# What is expected
Which people does the text about Sexton v. Lecavalier mention by both first and last name? List all of them, leaving out the names of companies and firms.

### Text ###

In Sexton v. Lecavalier, 1:13-cv-08557, handed down Friday, Southern District Judge Analisa Torres (See Profile) also refused to sanction the party requesting contempt for bad faith.

The opinion explained the reasoning behind an order Torres gave from the bench in January.

While Torres’s order set forth her findings on how to respond to a request for emails in native format, it did not require such emails to be produced because the underlying discovery dispute is part of an arbitration proceeding. The order merely denied the parties’ motions against each other for contempt and sanctions.

The dispute stems from a pending $17 million arbitration proceeding initiated by Bryan Sexton, an early investor in an international online poker site, Red Star Poker. Sexton alleges that he was frozen out of the venture after his initial investment.

During the arbitration, Sexton served a subpoena on another early investor, Canadian hockey player Vincent Lecavalier, asking him to produce some emails in “native format,” or the format in which they were originally created.

However, the emails in question were sent through Google Inc.’s Gmail service, and were therefore not created or stored by Lecavalier. Instead they were created and stored on Google’s servers. Such remotely stored user information is colloquially said to be stored in “the cloud.”

Lecavalier responded to the subpoena by forwarding the emails, but said he could not produce them in native format. Sexton then filed a motion for contempt against Lecavalier in the Southern District. Lecavalier, in turn, moved for sanctions against Sexton, arguing that the motion was frivolous.

Torres noted that there was no clear standard for how to produce documents stored in the cloud in “native format,” but said that Lecavalier could have produced them in a way that preserved their associated metadata—that is, information about the emails themselves in addition to their contents.

“The difficulty in this case arises from the fact that the subpoena calls for the production of files located in the ‘cloud’ and stored with a third-party e-mail provider,” Torres wrote. “Although defendant may lack access to the files as they originally exist on Google’s servers, this does not absolve him of his obligation to produce documents in a reasonably usable format.”

“In contrast to simply forwarding e-mails as defendant did in this case, there are accepted e-discovery practices which better preserve the properties and metadata associated with native e-mail files,” Torres continued.

For example, she said, a file that preserved metadata “can be generated through an e-mail client like Microsoft Outlook or through e-discovery collection software.”

However, Torres denied the motion for contempt, saying the parties should have been able to agree on how best to respond to the subpoena by talking directly with each other, rather than going straight to litigation.

“Rather than sort out their technological differences, however, the parties consumed valuable judicial resources while speaking past one another and now seek to impose penalties on one another,” she said. “This is not acceptable.”

She said that contempt is not warranted because of Lecavalier’s “apparent good-faith belief” that he could not respond to the subpoena as it was served.

Similarly, Torres said that Lecavalier had not shown that Sexton filed his motion without a colorable basis and in bad faith, and so denied the motion for sanctions.

According to Leslie Trager, who represents Sexton, Lecavalier did not produce the emails in another format after the contempt motion was denied, and the arbitration proceeding continued. The parties are now waiting for a result, he said.

Lecavalier is represented by Jonathan Greystone, a member of Spector Gadon & Rosen, who could not be reached.

### Dataset content ###

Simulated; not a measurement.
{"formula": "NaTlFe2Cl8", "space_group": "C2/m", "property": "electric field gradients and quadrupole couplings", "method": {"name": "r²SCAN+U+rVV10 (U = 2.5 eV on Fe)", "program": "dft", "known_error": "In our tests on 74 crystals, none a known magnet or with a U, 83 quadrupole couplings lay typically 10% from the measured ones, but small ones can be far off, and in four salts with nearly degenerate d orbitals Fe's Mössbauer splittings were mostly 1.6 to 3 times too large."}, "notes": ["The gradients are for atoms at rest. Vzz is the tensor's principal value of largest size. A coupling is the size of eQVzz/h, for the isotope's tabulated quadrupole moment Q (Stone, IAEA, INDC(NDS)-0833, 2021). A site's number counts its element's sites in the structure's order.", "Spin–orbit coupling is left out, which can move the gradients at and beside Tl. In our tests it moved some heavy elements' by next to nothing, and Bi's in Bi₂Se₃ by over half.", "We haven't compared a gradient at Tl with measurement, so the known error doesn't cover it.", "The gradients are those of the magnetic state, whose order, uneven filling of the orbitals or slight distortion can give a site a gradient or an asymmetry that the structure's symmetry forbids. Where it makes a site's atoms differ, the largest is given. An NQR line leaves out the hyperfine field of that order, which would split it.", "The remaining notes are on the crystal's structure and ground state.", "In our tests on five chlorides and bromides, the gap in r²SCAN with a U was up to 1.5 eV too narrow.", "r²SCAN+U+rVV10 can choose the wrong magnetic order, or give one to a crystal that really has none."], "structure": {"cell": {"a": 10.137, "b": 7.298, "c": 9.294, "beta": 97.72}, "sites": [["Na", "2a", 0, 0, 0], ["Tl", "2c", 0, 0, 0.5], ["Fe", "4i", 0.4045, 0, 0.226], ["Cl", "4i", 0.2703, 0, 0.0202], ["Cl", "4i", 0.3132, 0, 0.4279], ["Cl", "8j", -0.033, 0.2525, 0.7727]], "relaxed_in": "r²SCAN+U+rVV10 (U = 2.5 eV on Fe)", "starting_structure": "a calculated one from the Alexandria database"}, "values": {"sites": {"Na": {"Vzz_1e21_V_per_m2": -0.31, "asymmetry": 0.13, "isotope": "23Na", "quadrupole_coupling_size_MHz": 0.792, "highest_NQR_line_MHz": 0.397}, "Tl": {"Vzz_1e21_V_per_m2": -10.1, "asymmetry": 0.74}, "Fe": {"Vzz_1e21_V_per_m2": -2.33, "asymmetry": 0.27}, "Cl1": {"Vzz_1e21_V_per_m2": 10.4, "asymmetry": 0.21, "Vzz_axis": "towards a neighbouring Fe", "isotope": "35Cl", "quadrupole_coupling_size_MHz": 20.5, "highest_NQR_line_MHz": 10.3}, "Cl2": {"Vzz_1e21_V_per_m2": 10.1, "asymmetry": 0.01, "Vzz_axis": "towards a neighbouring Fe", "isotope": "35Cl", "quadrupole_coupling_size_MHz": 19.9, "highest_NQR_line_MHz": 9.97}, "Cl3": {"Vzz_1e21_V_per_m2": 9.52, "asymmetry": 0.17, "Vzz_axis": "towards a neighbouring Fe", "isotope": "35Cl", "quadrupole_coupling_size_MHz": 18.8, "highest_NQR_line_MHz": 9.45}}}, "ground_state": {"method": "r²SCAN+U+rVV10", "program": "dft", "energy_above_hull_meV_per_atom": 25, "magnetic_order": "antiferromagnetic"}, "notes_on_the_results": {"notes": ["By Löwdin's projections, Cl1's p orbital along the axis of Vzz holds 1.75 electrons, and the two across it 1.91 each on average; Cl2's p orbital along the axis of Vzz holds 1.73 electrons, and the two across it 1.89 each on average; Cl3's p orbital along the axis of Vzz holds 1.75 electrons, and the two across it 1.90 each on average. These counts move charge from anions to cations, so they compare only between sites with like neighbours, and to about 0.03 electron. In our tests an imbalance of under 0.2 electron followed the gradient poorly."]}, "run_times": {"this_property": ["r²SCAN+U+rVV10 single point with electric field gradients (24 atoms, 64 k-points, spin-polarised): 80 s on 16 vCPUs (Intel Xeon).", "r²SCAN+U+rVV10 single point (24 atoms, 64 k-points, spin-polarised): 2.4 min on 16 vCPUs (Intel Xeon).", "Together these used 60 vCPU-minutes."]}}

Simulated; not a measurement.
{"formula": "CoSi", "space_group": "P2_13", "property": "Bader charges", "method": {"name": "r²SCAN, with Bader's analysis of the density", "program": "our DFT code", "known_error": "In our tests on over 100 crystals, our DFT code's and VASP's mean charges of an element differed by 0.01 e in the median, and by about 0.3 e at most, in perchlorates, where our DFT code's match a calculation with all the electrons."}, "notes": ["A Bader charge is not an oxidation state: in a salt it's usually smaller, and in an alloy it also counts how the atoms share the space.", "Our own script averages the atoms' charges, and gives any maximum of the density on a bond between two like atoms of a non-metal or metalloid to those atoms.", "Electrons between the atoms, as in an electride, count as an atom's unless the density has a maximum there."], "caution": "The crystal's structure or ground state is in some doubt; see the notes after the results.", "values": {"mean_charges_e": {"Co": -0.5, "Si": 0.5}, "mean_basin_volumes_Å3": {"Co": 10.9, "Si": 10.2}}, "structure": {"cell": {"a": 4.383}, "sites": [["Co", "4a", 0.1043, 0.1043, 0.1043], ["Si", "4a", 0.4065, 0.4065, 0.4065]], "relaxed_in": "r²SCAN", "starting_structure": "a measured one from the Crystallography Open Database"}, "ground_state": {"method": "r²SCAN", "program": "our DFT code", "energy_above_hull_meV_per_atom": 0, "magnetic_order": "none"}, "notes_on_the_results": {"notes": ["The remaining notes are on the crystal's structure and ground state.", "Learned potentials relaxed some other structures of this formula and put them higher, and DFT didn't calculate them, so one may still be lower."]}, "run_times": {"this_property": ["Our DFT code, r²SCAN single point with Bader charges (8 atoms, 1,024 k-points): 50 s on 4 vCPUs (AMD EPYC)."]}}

###

# Task output
- Analisa Torres
- Bryan Sexton
- Vincent Lecavalier
- Leslie Trager
- Jonathan Greystone